Is it ever worth suing a startup that has no money left and is clearly about to go under?


I’m an amateur angel. I put money into a tech startup, and the CEO spent the money on “personal” travel and other questionable things. I don’t think what he did was ethical or good for the business. But is it ever worth suing a startup that has no money left and is clearly about to go under?


Naomi Kokubo

Naomi Kokubo

by Naomi Kokubo, Cofounder of Founders Space

In short, I’d say “No.” You bet on this CEO, and it didn’t pan out the way you expected. I suggest you cut your losses and move on. I wouldn’t waste more time on this company. Also, if the company is almost out of money, you won’t recover anything even if you did win in court. It’s just throwing good money after bad.

Comments & Advice:
  1. Ethan Stone says:

    Naomi is right, generally speaking. The only exception is if the person in question has a lot of his own assets, his conduct was very egregious (i.e. there’s really no argument that he embezzled or otherwise spent company money on personal things), and there’s a significant amount of money involved.
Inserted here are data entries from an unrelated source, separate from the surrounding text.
First-principles data

formula & case & theory & remark & result \\
\hline
splitting of an adsorbed H2 molecule into 2 H adatoms on W(110) & - & optB88-vdW//rev-vdW-DF2 & not checked against measurements & reaction energy for separately adsorbed reactants and products -1.00 eV \\
polar orthorhombic (Pca21) HfO2 with Y on 6.25% of the cation sites and F on 3.12% of the anion sites & stress-free, one quasi-random Hf30Y2O62F2 cell, uniform polarization reversal with the polar and spacer layers swapping roles & PBEsol & not checked against measurements & end-point energy difference of the switching path (final minus initial) at fixed dopant arrangement 36.1 meV per formula unit; Ps = ΔP/2 along the c axis 51.4 μC/cm² \\
unmodified WO3(001) in the monoclinic phase & ordered monolayer of the thiol C10H5F17S (R-SH → RS* + H*, R = 1H,1H,2H,2H-perfluorodecyl, H* on a surface anion), 1.84 molecules per nm², 1 per cell & rev-vdW-DF2 & this kind of calculation missed its lab check; protons moved, so the layer isn't quite the equation's product & SAM thickness (uncoated surface's top atom to molecules' top atom, H atoms excluded) 7.7 angstrom \\
Ni(CH2CHCH2)Cp adsorbed on Al/Ni-terminated NiAl(110) precovered with 12.8 Al per nm² & 0.94 nm² cell & rev-vdW-DF2 & this method missed its lab check on clean surfaces & formation energy (against Ni(CH2CHCH2)Cp(g)) -0.77 eV \\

Computed values

- orthorhombic Co2Mg3Y2 in Cmmm, No. 65, (100) surface plane, 9.3-Å-thick slab: HISS calculated band gap 0.0 eV
- trigonal As2LaLi3 in P-3m1, No. 164, (10-10) surface plane, 14.9-Å-thick slab: PET-OMat-S (machine-learned potential) surface energy 1.0 J/m2
- monoclinic Hg2Te3Zn in Cc, No. 9: DFT (PBEsol) lowest optical phonon at the zone centre (negative if imaginary) 22.43 cm⁻¹
- rhombohedral Ca2LaO6Ta in R-3, No. 148, Ta-site Mo (Mo_Ta), sublattice concentration 1/7: DFT (PBEsol) substitution energy 4.0 eV
- rhombohedral C5Si2TiW2 in R3m, No. 160: HSE12s density of states within about 0.4 eV of the Fermi level 0.293 states/eV per atom
- tetragonal In3PtY4 in P4/mmm, No. 123, Pt-site Pd (Pd_Pt), sublattice concentration 1/4: DFT (r2SCAN) substitution energy 0.7 eV
- cubic BiCu6O8 in Fm-3m, No. 225, neutral O vacancy (V_O), simulation box of 30 atoms: DFT (PBEsol) density of states within about 0.4 eV of the Fermi level 0.556 states/eV per atom
- Hf6PtSe2 in P-62m, (10-10) surface, 12.8 Å film: SCAN+rVV10 density of states within about 0.2 eV of the Fermi level 0.691 states/eV per atom
- orthorhombic Fr2S2Te in Cmc21, No. 36, (110) surface plane, 12.8-Å-thick slab: hybrid DFT (HSE06) surface energy 0.1 J/m2
- rhombohedral Mo4VW8 in R-3m, No. 166, (10-11) surface plane, 11.4-Å-thick slab: DFT (r2SCAN) mean distance to the nearest neighbour 2.615 Å, distance between the film's outermost nuclei 10.72 Å, shortest distance between two atoms 2.477 Å
- tetragonal Ag2KPSe4 in I-42m, No. 121: HISS mean electron mass 0.20 m_e
- monoclinic CaCs2SSe3Zn2 in Cm, No. 8: vdW-DF-C09 volume 27 Å³/atom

If you have all of those factors, you could bring a “derivative” suit (a suit by a shareholder in the name of the corporation) to try to claw money back from him personally and you might be able to get a decent plaintiffs’ lawyer to take the case on a contingency basis. Bear in mind, however, that it is very tough to succeed with a derivative suit unless you can show pretty clear personal wrongdoing. Stupid and thoughtless mismanagement is not enough. You really need to show actual corruption or, at very least, a glaring conflicts of interest.

    If you think you might have those facts, there’s no reason not to talk it over with a few plaintiffs’ lawyers with good reputations (i.e. who are smart and realistic enough to give you a good evaluation and follow through if they take the case).